My insecurities over my capabilities were not the only reason I gave up. Constraints demanded by my then-spouse on what and how I wrote, as well as on my potential marketing methods, contributed to the frustration greatly. If I couldn’t be a writer my way, then why be a writer at all?
When my marriage began its final, headlong plummet into the grave, I began writing poetry again, and I began writing it my way: passionate, intimate, vain, and sometimes, downright obscene. My general take: “Fuck him and anyone else and their rules about how I’m supposed to behave.”
Recently, I spoke with my thesis advisor about employment, writing, and perfectionism. My advisor, once again in his solid, supportive mentor role, said, “Get that novel out and finish it.”
I have always thought that perfectionism was my greatest bugbear. It probably is when couched in terms of fear and wanting to remain comfortable in my bubble and accommodating to others. However, through the encouragement of a good and kind friend, I have been revisiting all my writing, not just my poetry. So, today I opened that long-closed Scrivener file and began to read.
Is it good? I am told it is. I am unable to judge that. Is it worth pursuing? Yes.
What struck me, as I began to choke back tears, was not the writing style or caliber but the realization that I gave up my novel not because I was being a perfectionist, or at least not solely because of that, but because I was not writing what I wanted to write and not writing the truth the novel demands.
When I say “truth” I don’t mean that it is a non-fiction piece or that it reflects my reality. I mean that the novel demands the truth about the characters.

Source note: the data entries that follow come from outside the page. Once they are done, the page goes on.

Relaxed structures from a DFT study of these cases:
- Si3H8 adsorbed on Si(100)-(2×1), with one H on each dimer atom
- the reaction Si-H* + Si3H8 → Si-SiH3* + SiH3(SiH3) on Si(100)-(2×1), with one H on each dimer atom
- the reaction Si-H* + Si3H8 → Si-SiH2(SiH3)* + SiH4 on Si(100)-(2×1), with one H on each dimer atom
- the reaction Si3H8 → SiH(SiH3)2* + H* (opening one of the surface's Si-Si bonds) on Si(100)-(2×1), with one H on each dimer atom
- the reaction Si-H* + Si3H8 → Si-SiH(SiH3)2* + H2 on Si(100)-(2×1), with one H on each dimer atom

They can include metastable forms and reference structures, such as a clean host or a free molecule. Learned potentials proposed many of the starting structures, and made any amorphous part.

A slab (H32Si59), relaxed in r2SCAN+rVV10 with the first 32 atoms held:
91
Lattice="10.8715 0 0 0 10.8715 0 0 0 32.5" pbc="T T F"
H 0.806 0.806 6.006
H 6.239 0.804 6
H 1.912 1.912 6.006
H 7.35 1.914 6
H 3.524 3.524 6.006
H 8.957 3.522 6
H 4.63 4.63 6.006
H 10.068 4.632 6
H 0.804 6.239 6
H 6.242 6.242 6.006
H 7.348 7.348 6.006
H 1.914 7.35 6
H 3.522 8.957 6
H 8.959 8.959 6.006
H 4.632 10.068 6
H 10.066 10.066 6.006
Si 0 0 6.928
Si 5.436 0 6.928
Si 2.718 2.718 6.928
Si 8.154 2.718 6.928
Si 0 5.436 6.928
Si 5.436 5.436 6.928
Si 2.718 8.154 6.928
Si 8.154 8.154 6.928
Si 4.077 1.359 8.287
Si 9.513 1.359 8.287
Si 1.359 4.077 8.287
Si 6.795 4.077 8.287
Si 4.077 6.795 8.287
Si 9.513 6.795 8.287
Si 1.359 9.513 8.287
Si 6.795 9.513 8.287
Si 8.132 0.023 9.644
Si 5.459 2.696 9.644
Si 10.849 2.742 9.642
Si 8.178 5.413 9.643
Si 2.695 5.46 9.644
Si 0.024 8.13 9.645
Si 5.411 8.177 9.642
Si 2.741 10.848 9.643
Si 1.359 1.359 10.916
Si 4.077 4.079 10.918
Si 6.793 6.795 10.914
Si 9.514 9.513 10.919
Si 6.796 1.359 11.083
Si 9.518 4.081 11.083
Si 1.36 6.795 11.088
Si 4.072 9.507 11.083
Si 0.002 0.001 12.234
Si 2.715 2.72 12.231
Si 5.436 5.438 12.233
Si 8.151 8.153 12.23
Si 8.16 2.723 12.477
Si 0.004 5.437 12.492
Si 2.716 8.15 12.494
Si 5.432 10.867 12.474
Si 9.592 1.292 13.72
Si 4.001 1.429 13.711
Si 1.438 3.998 13.735
Si 6.727 4.155 13.717
Si 4.157 6.716 13.735
Si 9.431 6.871 13.725
Si 6.863 9.435 13.717
Si 1.282 9.591 13.733
Si 2.215 0.511 14.942
Si 4.949 3.204 14.928
Si 3.253 4.902 14.934
Si 7.646 5.943 14.947
Si 5.946 7.648 14.949
Si 10.334 8.685 14.922
Si 8.641 10.384 14.93
Si 0.508 2.209 14.953
H 2.618 0.142 16.331
H 0.129 2.58 16.348
H 5.322 2.828 16.324
H 2.918 5.241 16.35
H 0.195 5.632 16.293
H 8.022 5.56 16.34
H 5.576 8.032 16.343
H 2.569 8.067 16.264
H 10.665 8.332 16.334
H 8.27 10.752 16.328
Si 0.549 6.047 17.678
Si 2.199 7.722 17.667
H 0.382 10.32 18.062
H 10.182 6.539 18.339
H 3.428 7.209 18.336
H 1.031 4.849 18.414
Si 1.474 9.637 18.804
H 2.587 10.601 19.004
H 0.955 9.235 20.137

A slab (H32Si59), relaxed in r2SCAN+rVV10 with the first 32 atoms held:
91
Lattice="10.8715 0 0 0 10.8715 0 0 0 32.5" pbc="T T F"
H 0.806 0.806 6.006
H 6.239 0.804 6
H 1.912 1.912 6.006
H 7.35 1.914 6
H 3.524 3.524 6.006
H 8.957 3.522 6
H 4.63 4.63 6.006
H 10.068 4.632 6
H 0.804 6.239 6
H 6.242 6.242 6.006
H 7.348 7.348 6.006
H 1.914 7.35 6
H 3.522 8.957 6
H 8.959 8.959 6.006
H 4.632 10.068 6
H 10.066 10.066 6.006
Si 0 0 6.928
Si 5.436 0 6.928
Si 2.718 2.718 6.928
Si 8.154 2.718 6.928
Si 0 5.436 6.928
Si 5.436 5.436 6.928
Si 2.718 8.154 6.928
Si 8.154 8.154 6.928
Si 4.077 1.359 8.287
Si 9.513 1.359 8.287
Si 1.359 4.077 8.287
Si 6.795 4.077 8.287
Si 4.077 6.795 8.287
Si 9.513 6.795 8.287
Si 1.359 9.513 8.287
Si 6.795 9.513 8.287
Si 8.131 0.023 9.644
Si 5.458 2.696 9.644
Si 10.849 2.742 9.643
Si 8.179 5.413 9.642
Si 2.694 5.46 9.646
Si 0.024 8.13 9.645
Si 5.412 8.177 9.643
Si 2.741 10.849 9.643
Si 1.36 1.36 10.917
Si 4.076 4.077 10.919
Si 6.796 6.795 10.915
Si 9.513 9.511 10.919
Si 6.793 1.359 11.083
Si 9.518 4.083 11.084
Si 1.358 6.795 11.089
Si 4.071 9.509 11.083
Si 2.716 2.717 12.236
Si 5.439 5.437 12.23
Si 8.153 8.152 12.234
Si 0.003 10.87 12.232
Si 8.157 2.723 12.474
Si 0.002 5.44 12.495
Si 2.714 8.153 12.493
Si 5.43 10.868 12.479
Si 9.588 1.29 13.711
Si 3.997 1.427 13.722
Si 1.436 3.999 13.735
Si 6.726 4.155 13.717
Si 4.159 6.719 13.725
Si 9.433 6.874 13.735
Si 6.862 9.435 13.718
Si 1.28 9.592 13.736
Si 0.502 2.207 14.942
Si 4.949 3.207 14.931
Si 3.256 4.907 14.923
Si 7.643 5.942 14.95
Si 5.943 7.647 14.948
Si 10.337 8.686 14.936
Si 8.641 10.385 14.929
Si 2.209 0.509 14.954
H 2.588 0.139 16.349

Relaxed structures from a DFT study of interstitial O near the interface of amorphous Al2O3 on amorphous InGaZn4O7

They can include metastable forms and reference structures, such as a clean host or a free molecule. Learned potentials proposed many of the starting structures, and made any amorphous part.

A periodic cell (Al104Ga22In22O311Zn88), relaxed in HSE06:
547
Lattice="11 11 0 -11 11 0 0 0 25.5228" pbc="T T T"
Al 3.623 12.349 0.03
Al -7.344 12.374 0.008
Zn 3.569 15.406 0.029
Zn 3.413 4.449 0.087
Zn 0.579 1.355 0.215
O -2.449 7.771 0.163
Zn 0.55 12.35 0.18
O 5.52 14.896 0.162
O -2.473 18.706 0.168
Al -0.311 4.599 0.339
Al -0.318 15.586 0.316
Zn 2.193 7.045 0.417
Zn -0.501 7.923 0.4
Zn 5.089 8.623 0.379
Zn -5.91 8.689 0.364
Zn 2.223 18.007 0.387
Zn -0.503 18.888 0.404
Ga 6.648 11.484 0.501
Ga -4.342 11.553 0.464
O 7.001 9.712 0.571
O -3.989 9.767 0.558
O -5.643 15.269 0.608
In -3.499 16.765 0.608
In -3.431 5.84 0.656
O -7.801 8.867 0.769
O 3.201 8.87 0.774
O -4.995 7.23 1.403
O 6.006 7.176 1.433
Zn -2.396 13.339 1.388
Zn 8.619 13.291 1.419
O 2.996 16.625 1.416
O 2.938 5.675 1.481
O -7.027 12.861 1.685
O 3.96 12.868 1.687
O -0.56 1.571 1.837
O -0.57 12.576 1.817
O -3.23 3.981 2.052
O -0.15 4.5 2.125
O 0.846 7.646 2.094
In 7.745 8.426 2.108
In -3.269 8.477 2.096
O -4.117 12.387 2.09
O 6.865 12.359 2.102
O -3.235 15.021 2.069
O -0.128 15.483 2.095
O 0.874 18.605 2.072
In 5.721 14.203 2.254
Zn -6.538 6.542 2.364
Zn 4.463 6.498 2.42
In -5.285 14.184 2.447
O -2.367 6.602 2.542
Zn 1.314 5.74 2.607
Zn -8.648 8.921 2.614
Zn 2.376 8.928 2.616
Zn 1.36 16.703 2.565
O -2.254 17.638 2.615
Zn -0.307 10.921 2.784
Zn 10.733 10.907 2.817
O -1.48 9.377 2.949
O -1.478 20.392 2.932
O -9.312 10.712 3.006
O 1.669 10.706 3.043
Ga -7.94 11.978 3.04
Ga 3.054 11.981 3.043
Zn 0.329 13.81 3.148
Zn 0.331 2.811 3.167
O 4.881 15.893 3.297
O 4.79 4.877 3.434
Zn -0.526 7.724 3.545
Zn -0.546 18.687 3.501
In -2.08 4.839 3.627
O -7.212 7.926 3.614
O 3.784 7.925 3.629
O -4.049 9.587 3.645
O 6.941 9.562 3.626
In -2.063 15.844 3.654
O 2.184 2.475 3.794
O -6.586 11.04 3.841
O 4.386 11.023 3.844
Zn -4.649 11.613 3.843
Zn 6.294 11.637 3.846
O 2.177 13.463 3.79
Zn -5.738 8.965 4.441
O -5.348 13.488 4.428
O 5.533 13.551 4.352
O 1.955 16.463 4.441
O 1.889 5.513 4.486
Zn 5.29 8.927 4.458
Ga -2.354 10.005 4.604
Ga 8.628 10.001 4.577
In 3.449 14.871 4.617
O -0.806 3.417 4.689
In 3.316 3.917 4.749
O -0.79 14.413 4.678
Zn -5.245 5.732 4.833
O -0.726 11.17 4.78
O 10.267 11.16 4.796
O 0.904 19.376 4.828
Zn 5.711 5.716 4.925
O 0.906 8.409 4.874
O -1.071 6.331 5.018
Zn 2.591 7.352 5.092
Zn 1.037 10.359 5.137
O -1.039 17.296 5.082
Zn 2.593 18.32 5.065
O -3.428 5.017 5.281
Zn -10.023 10.307 5.283
O 7.656 11.415 5.342
O -3.438 16.028 5.293
O -3.314 11.402 5.391
O -4.651 7.38 5.563
O 6.329 7.371 5.599
Zn -6.717 11.518 5.717
Zn 4.247 11.474 5.73
In 0.392 15.827 5.747
In 0.321 4.854 5.766
O -2.077 8.639 5.801
O -2.088 19.625 5.77
Ga -2.878 6.868 5.912
Zn 9.405 12.53 5.941
Ga -2.888 17.863 5.921
Zn -1.586 12.521 5.964
O 4.637 15.649 6.079
O 5.071 9.747 6.203
O -5.946 9.75 6.208
O 2.394 11.22 6.215
O -8.575 11.253 6.194
In -4.532 14.224 6.225
In 6.439 14.224 6.176
O -6.38 15.593 6.156
In -0.259 7.969 6.61
In -0.264 18.919 6.571
O 1.792 3.604 6.66
O 1.8 14.584 6.689
O 3.24 18.729 6.837
O 3.238 7.732 6.862
Zn -4.381 10.796 6.926
Zn 6.623 10.807 6.906
Zn 1.517 1.666 7.04
O 5.364 12.462 7.02
Zn 1.515 12.662 7.05
O -5.613 12.457 7.052
O 8.179 13.452 7.141
Zn -5.668 8.13 7.229
O -2.794 13.462 7.173
Zn 5.319 8.152 7.267
O 0.539 6.177 7.43
Zn -8.182 9.605 7.414
O 0.568 17.166 7.435
O 0.74 20.498 7.408
Zn 2.756 9.593 7.465
O -0.299 1.474 7.599
O 0.748 9.442 7.564
O -0.299 12.465 7.617
O -2.281 6.906 7.737
O -2.274 17.917 7.743
Zn 4.692 5.11 8.032
Zn 4.679 16.118 7.968
O -4.727 15.049 8.229
O 6.25 15.044 8.185
Zn 2.331 17.797 8.237
Zn 2.315 6.801 8.252
O 6.753 9.648 8.447
Ga 1.965 3.844 8.527
O -5.406 6.757 8.54
O -4.247 9.633 8.457
Ga 1.973 14.839 8.54
Zn -1.303 2.859 8.55
O 5.597 6.763 8.561
Zn -6.761 12.19 8.593
Zn 4.236 12.185 8.584
Zn -1.284 13.866 8.571
Zn 0.048 21.819 8.633
Zn 0.038 10.834 8.673
Zn -3.698 5.632 8.833
Zn -3.994 13.365 8.829
Zn 6.988 13.371 8.802
O -7.165 10.309 8.928
O 3.835 10.304 8.935
O -8.445 13.13 8.887
O 2.56 13.123 8.909
Zn -3.679 16.642 8.859
Zn -0.767 5.731 8.97
Zn -0.743 16.731 8.967
O 3.099 5.129 9.131
In -2.673 8.517 9.146
In 8.319 8.523 9.142
O 3.119 16.127 9.123
O -2.219 4.468 9.345
O 0.388 4.014 9.414
O 0.401 15.012 9.438
O -2.199 15.479 9.365
O -1.503 10.13 9.715
O 9.513 10.125 9.687
O 2.372 7.733 9.883
O -5.313 12.407 9.949
O 5.685 12.406 9.938
O 2.359 18.745 9.859
Zn -5.296 10.245 10.101
Zn 5.699 10.246 10.1
O -2.43 13.049 10.099
O 8.557 13.043 10.075
O -9.824 10.963 10.244
O -0.545 7.126 10.286
O 1.172 10.972 10.279
O -0.537 18.128 10.286
O -3.462 7.095 10.42
Zn -5.47 7.28 10.402
Zn 5.531 7.283 10.421
O -3.457 18.103 10.429
In -8.148 9.614 10.69
In 2.848 9.615 10.704
Ga -2.434 11.379 10.843
Ga 8.574 11.371 10.816
In -8.856 12.689 10.975
In 2.147 12.695 10.993
Ga -2.58 3.676 11.11
Ga 1.093 7.265 11.08
Ga -2.571 14.687 11.126
Ga 1.103 18.264 11.075
O -6.236 8.846 11.245
Zn 3.478 16.105 11.236
Zn 3.468 5.104 11.252
O 4.764 8.852 11.257
Zn 0.403 4.399 11.384
Zn -0.218 9.973 11.415
O -3.827 10.398 11.385
O 7.191 10.376 11.361
Ga -5.594 13.477 11.406
Ga 5.404 13.468 11.402
O -4.39 14.895 11.375
O 6.604 14.889 11.363
Zn 0.409 15.406 11.402
Zn -0.21 20.969 11.398
O -7.299 14.179 11.488
O 3.706 14.182 11.509
Zn -2.018 6.96 11.738
Zn -2.006 17.962 11.738
O -1.403 4.928 11.845
O -7.526 11.316 11.826
O 3.484 11.318 11.829
O -6.051 6.145 11.95
O -1.396 15.939 11.864
O 4.946 6.142 11.959
O 1.207 19.818 12.049
O 1.703 5.766 12.059
O 1.198 8.816 12.056
O 1.717 16.772 12.061
O 0.731 2.656 12.152
O -1.208 11.429 12.191
O 9.802 11.431 12.16
O 0.733 13.661 12.169
O -1.592 8.656 12.659
O -1.585 19.658 12.659
Zn -4.529 5.297 12.783
Zn -4.528 16.302 12.795
O -2.538 2.63 12.892
O -2.533 13.641 12.904
Zn -6.262 7.855 12.984
Zn 4.732 7.852 12.991
Zn -3.25 9.588 13.035
Zn 7.75 9.585 13.029
Ga -0.808 1.974 13.122
O -5.373 12.637 13.143
O 5.632 12.628 13.139
Ga -0.806 12.98 13.137
Al -6.885 11.537 13.423
Al 4.117 11.536 13.429
O -2.999 6.238 13.613
O -2.998 17.243 13.625
Zn 0.022 8.586 13.705
Zn 0.032 19.583 13.699
Zn -1.333 5.282 13.796
Zn -1.331 16.291 13.814
O 3.005 7.537 13.884
O 3.016 18.541 13.889
Al 2.005 6.072 14.032
Al 2.018 17.078 14.039
Zn 1.568 2.693 14.146
O -4.653 8.33 14.11
O 6.344 8.331 14.109
Ga -3.881 13.422 14.124
Ga 7.119 13.416 14.119
Zn -6.685 14.25 14.099
Zn 4.314 14.256 14.085
O 2.733 4.431 14.227
O 0.219 6.673 14.228
Zn 1.572 13.699 14.159
O 2.736 15.437 14.24
O 0.235 17.675 14.246
O -6.767 9.991 14.344
O 4.227 9.988 14.349
O -7.814 12.662 14.296
O 3.191 12.666 14.297
O 6.191 15.064 14.342
O 0.195 1.246 14.421
O -0.457 3.735 14.393
O 0.2 12.257 14.437
O -0.453 14.744 14.407
O -4.81 15.066 14.35
O -3.782 10.643 14.618
O 7.216 10.639 14.615
O 1.246 20.633 14.848
O 1.243 9.635 14.853
Al -3.427 7.316 14.974
Al -8.137 8.927 14.952
Al 2.857 8.92 14.951
Al -3.434 18.319 14.983
Al -5.204 9.766 15.259
Al 5.793 9.764 15.258
Al -10.631 11.003 15.562
Al 0.374 11.009 15.572
O -1.952 7.828 15.839
O -3.197 12.89 15.776
O 7.798 12.884 15.773
O -1.968 18.83 15.859
O 4.343 5.689 16.002
O 1.814 6.005 15.976
Al 0.182 6.711 16.05
O -1.28 10.426 15.967
O 9.716 10.422 15.965
Al -2.869 11.183 15.989
Al 8.128 11.177 15.99
O 4.356 16.695 16.011
O 1.839 17.017 15.998
Al -0.236 3.778 16.11
Al 2.957 4.443 16.137
Al -0.228 14.783 16.122
Al 2.974 15.443 16.149
Al -5.105 15.777 16.064
Al 5.901 15.776 16.059
Al 0.205 17.713 16.068
O -4.173 6.372 16.235
O -6.406 14.245 16.17
O 4.597 14.247 16.167
O -4.196 17.377 16.232
O 1.496 3.257 16.256
O 1.504 14.266 16.269
O -0.9 5.42 16.585
O -7.813 8.421 16.597
O 3.183 8.401 16.591
O -5.663 11.162 16.559
O 5.335 11.162 16.562
O -0.883 16.427 16.601
O -4.633 8.898 16.702
O 6.358 8.897 16.703
O -3.604 4.155 16.977
Al -1.266 8.963 16.965
O -3.599 15.161 16.985
Al -1.268 19.966 16.975
O 0.332 8.185 17.067
O -10.094 11.539 17.064
O 0.91 11.552 17.073
Al -6.157 12.779 17.115
Al 4.849 12.784 17.115
O 0.335 19.194 17.074
O -1.149 2.876 17.241
O -1.148 13.888 17.253
Al 3.512 6.495 17.396
Al 3.512 17.499 17.404
Al 1.621 1.998 17.524
Al -2.456 5.368 17.536
Al 1.628 13.008 17.538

I think back to comments made by classmates about one of the main characters; they did not like her. They couldn’t really express why they didn’t like her, but they found her grating. That was somewhat hurtful because she was based on me. Her loves, her pain, and her anxiety all stemmed from this heart typing those words. I realized then that the main reason she was so unlikable was less because of who I am and more because of who I was protecting. I put all of my pain and anxiety into her, but I also put the anxiety and frustration of my marriage into her. In addition, as per the understanding with my spouse, the character’s spouse was presented as amiable and harmless. Minor squabbles between them in the novel were easily blamed on her failings, therefore, her flaws were solely of her own making.
The Character of My Words
When my husband and I moved one final time and not long before I threw away my book, I sorted through my many journals from twenty-seven years of marriage. Before I destroyed them, I flipped through a few of them and found my main character in them. The woman writing those journals was in great psychological pain but blamed only herself. The woman writing those journals filled them with phrases like “my poor husband has to deal with such a [fill in the blank with self-deprecating word of the day]” and “I don’t know why he tolerates me.”
I hated that woman.
The woman writing those journals believed those things. The woman writing a character based on her view of herself carried those beliefs into her work and made the character entirely unlikeable.
I still struggle greatly with negativity and self-deprecation, but I am much more self-aware now and am making a concerted effort to change my negative attitude. I also recognize that I did not come by those feelings in a vacuum. I saw this as I destroyed those journals. I saw it later that day when my spouse cheered my decision to remove the evidence that we were anything but happily married and that I had been anything but joyous in said marriage.
I’ve regretted that decision for many reasons, but that’s a bell that can’t be un-rung.
Two things happened in the last two days to shift me from a place so dark that I can’t adequately express the hole I was in:
1) A friend reached out to me and offered his help in the field in which I wish to work, and
2) from the optimism of that offer, I looked at that novel with clear eyes and saw not the hapless and pathetic antagonist no one liked but the woman that needed to be uplifted instead of cowed with condemnation and control.
If there is one thing I can do to make that manuscript better, it is to reflect the character’s painful influences and growth accurately and lift her up.
If there is one thing I can do to make myself happier, it is to stop listening to the voice my ex trained me to use against myself and start listening to the voices of the people around me, like those of my former advisor and my friend, that lift me up.
I have said it here before, but it bears repeating—if for no other reason than as a reminder to myself—I must also maintain the boundary with those who would attempt to reinforce my ex’s training.
It has taken me a year to get here. It was a necessary year and a frightening year at times. I got here in fits and starts and some days I feel I’m really done with the negativity only to be smacked back down a few days later. The words on the screen from that long-ago attempt to write from the mind of the woman I was, had a shocking impact. I hope this time is the right time and I will hold on to this optimism.
I hope that when I hear the voice of the woman I was, I can tell her she is not what he (and others) claim. She deserved to be heard, but she deserved to be healed long before now.